• ASSIGNMENT:
Restate word for word the lines in the listing below, starting at the line containing "LDA run on wurtzite" and ending at the line containing "LDA run on monoclinic", both included; leave out the rest.

• DATA SHOWN:

Crystal, Space group, System, Method, Remark, Result, experiment
Sr2Au3Ge, "R-3m, No. 166", -, optB88-vdW, -, calculated band gap 0.0 eV, -
CoAlSb, "F-43m, No. 216", -, optPBE-vdW, -, volume 17 Å³/atom, -
TiAs2O6F2, "P-3, No. 147", lattice parameters set to TiP2O6F2 values, r2SCAN+D3(BJ), without LO-TO splitting, highest zone-center phonon 972 cm-1, -
NbMo2, "Cmmm, No. 65", -, PBEsol, -, bulk modulus 248 GPa, -
brownmillerite Sr2In2O5, "Ima2, No. 46", uniaxial strain ∥ [001]: +2%, PET-OMAD-S (machine-learned potential), -, "energy relative to the unstrained cell 2.379 meV/atom; uniaxial stress, positive in tension 2.519 GPa", -
silicon telluride, "P-31m, No. 162", -, r2SCAN+rVV10, -, formation energy 0.0 eV/atom, Si2Te3 (P-31c): formation enthalpy -18.6 kcal/mol (298 K)
KScTe2, P63/mmc, -, HSEsol, without LO-TO splitting, highest zone-center phonon 261 cm-1, -
Ti2GaGe3, "Amm2, No. 38", (001) in-plane biaxial strain of +0.8%, r2SCAN+SOC, -, "density of states within about 0.2 eV of the Fermi level 0.313 states/eV per atom; energy relative to the unstrained cell 1.896 meV/atom; mean in-plane stress, positive in tension 2.313 GPa", -
La2CuSbS5, "Ima2, No. 46", -, r2SCAN, -, calculated band gap 1.8 eV, band gap 2.06 eV
Na2InGaSe4, "I-4, No. 82", -, PBEsol, -, hole mass (harmonic mean over directions) 0.468 m_e; shear modulus (Hill average) 7.78 GPa; Young's modulus (Hill average) 21.24 GPa; highest zone-centre vibration of the computed cell 248.4 cm⁻¹; energy of mixing from NaGaSe2 and NaInSe2 in the I-42d structure 1.566 meV/atom; Poisson's ratio (Hill average) 0.365, -
Sr3CaSO3, "Pm-3m, No. 221", -, SG4, -, bulk modulus 74 GPa, -
CGe2Si2, "R3m, No. 160", -, r2SCAN, -, formation energy 0.4 eV/atom, -
InGaP2O8, "C2, No. 5", -, PBEsol, -, electron effective mass 0.61 m_e, -
Co4Zn, "I4/m, No. 87", pressure: 4 GPa, PBEsol, -, lowest optical phonon at the zone centre (negative if imaginary) 186.7 cm⁻¹, -
In6NP4As, "R3, No. 146", (0001) in-plane biaxial strain of -2%, GFN1-xTB (tight binding), -, volume 24 Å³/atom, -
MgCdSSe, P3m1, at 3 GPa, r2SCAN, -, static dielectric constant 7, -
AlGaN2, "P-4m2, No. 115", (4+4) SL, optB88-vdW, -, calculated band gap 2.6 eV, -
Mg4TaNbN6, "Cm, No. 8", pressure: 2.5 GPa, HSE06, -, calculated band gap 2.8 eV, -
Ba2Li, "I4/mcm, No. 140", -, HSE06, -, calculated band gap 0.0 eV, -
InBN2, "P-4m2, No. 115", pressure: 4.5 GPa, PBEsol, -, volume 10 Å³/atom, -
VMo3, Fm-3m, -, r2SCAN+rVV10, -, formation energy -0.1 eV/atom, -
MgZnO2, P4/mmm, "+3% uniaxial strain along [110], other dimensions held", B3LYP, -, calculated band gap 3.6 eV, "Mg0.5Zn0.5O (alloy): band gap 4.5 eV (film, metastable solid solution)"
TiRh4, "I4/m, No. 87", -, LAK, -, density of states within about 0.2 eV of the Fermi level 0.684 states/eV per atom, -
C54 titanium digermanide, -, uniaxial strain ∥ [001]: -0.5%, r2SCAN, without LO-TO splitting, highest zone-center phonon 320 cm-1, -
γ-magnesium orthogermanate, -, uniaxial strain ∥ [001]: +2.4%, PET-OMAD-S (machine-learned potential), -, "energy relative to the unstrained cell 3.776 meV/atom; uniaxial stress, positive in tension 4.897 GPa", -
MgCdSe2, "P-4m2, No. 115", (100) in-plane biaxial strain of +0.75%, r2SCAN, -, lattice constant c 12.13 Å; density 4.406 g/cm³; mean distance to the nearest neighbour 2.611 Å; shortest distance from Mg to its first shell of neighbours 2.581 Å; longest distance from Mg to its first shell of neighbours 2.595 Å; strain normal to the (100) plane -0.699 %, -
R-niobium pentoxide, "C2/m, No. 12", uniaxial strain ∥ [001]: -2%, PBEsol, -, "energy relative to the unstrained cell 4.379 meV/atom; uniaxial stress, positive in tension -5.349 GPa", -
NaMgAs, "F-43m, No. 216", -, LDA, -, volume 22 Å³/atom, NaMgAs (P4/nmm): volume 23.18 Å³/atom (diffraction)
Lu4N2S2Se, C2/m, -, PBEsol, -, calculated smallest direct gap 1.312 eV, -
anatase-type ZrO2, I41/amd, +1.2% biaxial strain in the (110) plane, CAM-B3LYP, -, calculated band gap 8.8 eV, unstrained ZrO2 (P21/c): band gap 5.5 eV
LiBeP, "P4/nmm, No. 129", "+1.5% [001] uniaxial strain, lateral dimensions fixed", LDA (VWN), -, electron effective mass 0.32 m_e, -
VGa, "Cmmm, No. 65", -, r2SCAN-L, -, formation energy -0.2 eV/atom, -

crystal  space group  system  functional  remark  result
SnW3Se6Te2  -  nanosheet  DFT-LDA  doubtful: the gap is so narrow that the bands may be crossed or inverted  calculated band gap Eg 0.10 eV
normal spinel MgGa2O4  -  +1.5% biaxial strain in the (001) plane  DFT-LDA  -  volume per atom 10.3 Å^3/atom
hexagonal TiReS2Se2  P-6m2  at 6 GPa  PBE+D3(BJ)  -  spin polarization near EF 17.87 %; largest on-site spin moment 0.182 Bohr magnetons
trigonal Zn4SSe2Te  P3m1  +1.6% biaxial strain in the (0001) plane  revPBE  -  direction-averaged hole mass mh (harmonic mean) 0.290 m0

Calculated properties

Task: estimate the HISS result for the (110) facet of BaZn2 [#74] (10.5 Å film).
Answer: density of electronic states g(E) within roughly 0.2 eV on either side of the Fermi level 0.487 states/eV per atom

Task: estimate the N12 result for the (11-20) facet of LaAuAs [#194] (8.8 Å film) (remark: doubtful: it includes the strain energy of another functional's geometry).
Answer: specific surface energy 0.8 J/m2

Task: estimate the r2SCAN result for the neutral magnesium vacancy in RbMg4P2As [#123] (32-atom cell, from the pure elements).
Answer: formation enthalpy 3.3 eV

Q: What does HISS give for the (11-20) surface of Co3Zn [R-3m] (3.8 Å film) (remark: doubtful: it includes the strain energy of another functional's geometry)?
A: The specific surface energy is 1.7 J/m2.

Task: estimate the LDA result for Y6ScInN8 [#10].
Answer: computed widest gap in the density of states around EF 0.385 eV and computed energy gap between occupied and unoccupied states 0.385 eV

Q: What does HISS give for a neutral Pd vacancy (next to 5 Hf, 3 Pd and 4 Si) in HfPdSi [P21/m] (36-atom cell)?
A: The density of electronic states g(E) within roughly 0.4 eV on either side of the Fermi level is 0.195 states/eV per atom.

Task: estimate the r2SCAN+D3(BJ) result for a neutral Se-on-S antisite (site 7 of 7) in WMo3S7Se [Cm] (24-atom cell, from the pure elements).
Answer: formation enthalpy 0.5 eV

Task: estimate the r2SCAN+D3(BJ)-ATM result for the (010) facet of CaYO2Cl [#12] (5.9 Å film).
Answer: specific surface energy 1.0 J/m2

Q: What does r2SCAN give for Hf5ZrS3 [#146]?
A: The E_f is -1.2 eV/atom.

Task: estimate the vdW-DF2 result for the (11-20) facet of Ir7Rh2 [#162] (9.4 Å film).
Answer: density of electronic states g(E) within roughly 0.2 eV on either side of the Fermi level 1.211 states/eV per atom

Task: estimate the PBEsol+DMFT result for a substitutional antimony impurity at the iron site in FeIr3 [#221] (1 in 8).
Answer: maximum dynamically screened moment of a d shell in the paramagnetic state 1.688 Bohr magnetons and largest equal-time local magnetic moment of any d shell 2.361 Bohr magnetons

Task: estimate the r2SCAN result for rock-salt HfN [#225].
Answer: density of electronic states g(E) within roughly 0.4 eV on either side of the Fermi level 0.288 states/eV per atom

Computed values

r²SCAN run on tetragonal MgIr2Ga2 (P4/mbm), at 6 GPa finished: cell volume per atom = 14.6 A^3/atom
r²SCAN run on cubic La6Al2NO (Fm-3m), -3% biaxial strain in the (110) plane finished: ρ_calc = 6.107 g/cc, avg. NN distance rNN = 2.675 Å, shortest O–neighbor distance in the first coordination shell = 2.467 Å, longest O bond length in the first coordination shell = 2.542 Å, strain perpendicular to the (110) plane = 2.142 %
GFN1-xTB (tight binding) run on rhombohedral PtZr3S6Se2 (R-3m), -0.8% uniaxial strain along [0001] finished: energy relative to the unstrained structure = 0.161 meV/atom, uniaxial tensile stress (negative in compression) = -0.263 GPa
HSEsol run on monoclinic CoFe8Pt3 (P2/m) finished: calculated electronic band gap = 0.00 eV
QSGW run on triclinic ScSeTe (P-1) finished: calculated electronic band gap = 1.17 eV
r²SCAN run on tetragonal Ti2Zr2O (P4/mmm), -1.6% biaxial strain in the (110) plane finished: optical reflectivity at a wavelength of 589 nm = 58.47 %, real refractive index (589 nm) = 3.346, extinction coefficient κ (λ = 589 nm) = 3.652, real refractive index (193 nm) = 1.048, extinction coefficient κ (λ = 193 nm) = 1.863
PBEsol run on orthorhombic TaGe2 (tantalum digermanide) (Pnma) finished: bulk modulus = 156 GPa
r²SCAN run on tetragonal Ba5As2OSe (P4/mmm) finished: cell volume per atom = 34.7 A^3/atom
r²SCAN run on monoclinic Pb6CdSnSe8 (P2/m), -1.5% uniaxial strain along [100] finished: cell volume per atom = 28.2 A^3/atom
PET-MAD-S 1.6 (machine-learned potential) run on monoclinic La5YSb6 (C2/m) (remark: without LO-TO splitting) finished: ω_max(Γ) = 128 cm⁻¹
rVV10 run on triclinic C28H12F4N4O2S2 (P-1), at 2 GPa (remark: without LO-TO splitting) finished: ω_max(Γ) = 3141 cm⁻¹
MACE-MPA-0 (machine-learned potential) run on tetragonal LiBa4TaNb2O12 (I4/mmm) finished: second-order elastic constant C44 = 76.74 GPa, Hill-averaged Poisson ratio = 0.245, polycrystalline longitudinal elastic wave velocity vl = 5.726 km/s, S-wave velocity of the polycrystalline material = 3.328 km/s, Debye temperature derived from elastic moduli = 450.9 K
LDA run on wurtzite cuprous hydride finished: calculated electronic band gap = 0.59 eV
SevenNet-l3i5 (machine-learned potential) run on hexagonal GaBr2I (P63/mmc) (remark: without LO-TO splitting) finished: ω_max(Γ) = 164 cm⁻¹
RPA@r2SCAN run on CO2-III (Cmce) finished: E_form = -1.37 eV/atom
LDA run on monoclinic Y3Sc3AsTe5 (Cm) finished: calculated electronic band gap = 0.00 eV
PBEsol run on Y2AlSi (Amm2) finished: DOS near EF (about ±0.2 eV) = 0.690 states/eV per atom, average vF = 3.069 10⁵ m/s, arithmetic mean of the Voigt and Reuss shear moduli = 54.51 GPa, VRH-averaged elastic modulus E = 133.5 GPa, Hill-averaged Poisson ratio = 0.224, polycrystalline longitudinal elastic wave velocity vl = 6.008 km/s
r²SCAN run on tetragonal MgCuSb2 (P4/nmm) finished: ρ_calc = 6.303 g/cc, avg. NN distance rNN = 2.840 Å, lattice parameter a = 4.251 Å, lattice parameter c = 9.661 Å, ⟨d⟩ from the Mg site to its 12 NNs = 3.168 Å
HLE17 run on tetragonal CHN finished: calculated electronic band gap = 7.51 eV
MACE-MPA-0 (machine-learned potential) run on tetragonal Al2Se3 (dialuminum triselenide) (I41md) finished: bulk modulus = 26 GPa
PBE0 run on MgHgBeS3 (P3m1) finished: calculated electronic band gap = 2.94 eV
PBEsol+D3 run on trigonal InGa7Se7S (P3m1) finished: harmonic mean of the directional hole effective masses = 0.255 mₑ
PBEsol run on LaMn2GeSi (I4mm), spins alternating (001) planes finished: DOS near EF (about ±0.4 eV) = 0.671 states/eV per atom, maximum site-projected spin moment = 1.971 Bohr magnetons, ΔE vs. FM start = -6.55 meV per Mn atom
PBEsol run on CaNa2I4 (C2/m) finished: E_form = -1.54 eV/atom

At the rev-vdW-DF2 level, a 2D sheet of AgHS (#39) (2 layers thick) shows an ionisation energy of 5.30 eV.
At the N12 level, LaInO (P4/nmm) shows a DOS within ~0.4 eV of EF of 0.442 states/eV per atom.
According to HSE, Co replacing Ni (14-fold site) in Ni2Ge (#194) (1-in-24 replacement) has a DOS within ~0.4 eV of EF of 0.404 states/eV per atom.
At the rev-vdW-DF2 level, BaAl2Sn2 (P4/nmm) (remark: doubtful: it includes the strain energy of another functional's geometry) shows a ΔHf of -0.33 eV per atom.
At the LDA level, the (100) surface of Ta3NbV (C2/m) (19.8 Å film) (remark: doubtful: it includes the strain energy of another functional's geometry) shows an E_surf of 3.07 J/m2.
According to BEEF-vdW, Ni5Sn (#65) (remark: doubtful: it includes the strain energy of another functional's geometry) has a ΔHf of -0.06 eV per atom.
According to SOGGA, As replacing Se (next to 3 Cu and 1 Si) in Cu2SiSe3 (#44) (1-in-15 replacement) has a DOS within ~0.4 eV of EF of 0.206 states/eV per atom.
At the r²SCAN+D3(BJ) level, Sn substituting for Sb (site 1 of 4) in Ga5Al3As4Sb4 (Cm) (1 in 8) (remark: doubtful: the moment doesn't fit the electron count, so bands are partly filled on this k-mesh) shows a calculated energy separation between the highest filled and lowest empty states of 0.000 eV.
According to HSE03, N replacing C (site 2 of 7) in TaSi6C7 (#160) (x_N = 14.3%) has a DOS within ~0.4 eV of EF of 0.135 states/eV per atom.
At the LDA level, a (110) thin film of RhNiCuGa (thickness ~8 Å, Au replacing the outermost Cu atoms) (remark: doubtful) shows a workfunction of 5.42 eV.
At the MACE-MPA-0 (machine-learned potential) level, Cu replacing Au in Ti3Co2Au3 (#189) (1-in-9 replacement) shows a substitution energy of 0.47 eV.
According to MACE-MPA-0 (machine-learned potential), Ga6As5Sb (#8) has a ΔHf of -0.18 eV per atom.
At the LDA level, the CoFe(010) surface (#67) (d_slab = 5.9 Å) shows a DOS within ~0.2 eV of EF of 1.089 states/eV per atom, a spin polarisation in the vicinity of the Fermi level of -65.19 % and a maximum spin magnetic moment on a single atom of 2.690 Bohr magnetons.
According to CHGNet 0.3.0 (machine-learned potential), Ca4CoNiO6 (#12) has a bulk modulus B of 88 GPa.
At the r²SCAN level, Ru replacing Fe in FeCo5 (#189) (1-in-6 replacement) (remark: doubtful) shows a total magnetization of the cell of 66.4 Bohr magnetons.
According to vdW-DF2, the HfZrO(11-20) surface (#156) (d_slab = 8.1 Å) has a workfunction of 3.59 eV.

• REPLY TO THE EXERCISE:
LDA run on wurtzite cuprous hydride finished: calculated electronic band gap = 0.59 eV
SevenNet-l3i5 (machine-learned potential) run on hexagonal GaBr2I (P63/mmc) (remark: without LO-TO splitting) finished: ω_max(Γ) = 164 cm⁻¹
RPA@r2SCAN run on CO2-III (Cmce) finished: E_form = -1.37 eV/atom
LDA run on monoclinic Y3Sc3AsTe5 (Cm) finished: calculated electronic band gap = 0.00 eV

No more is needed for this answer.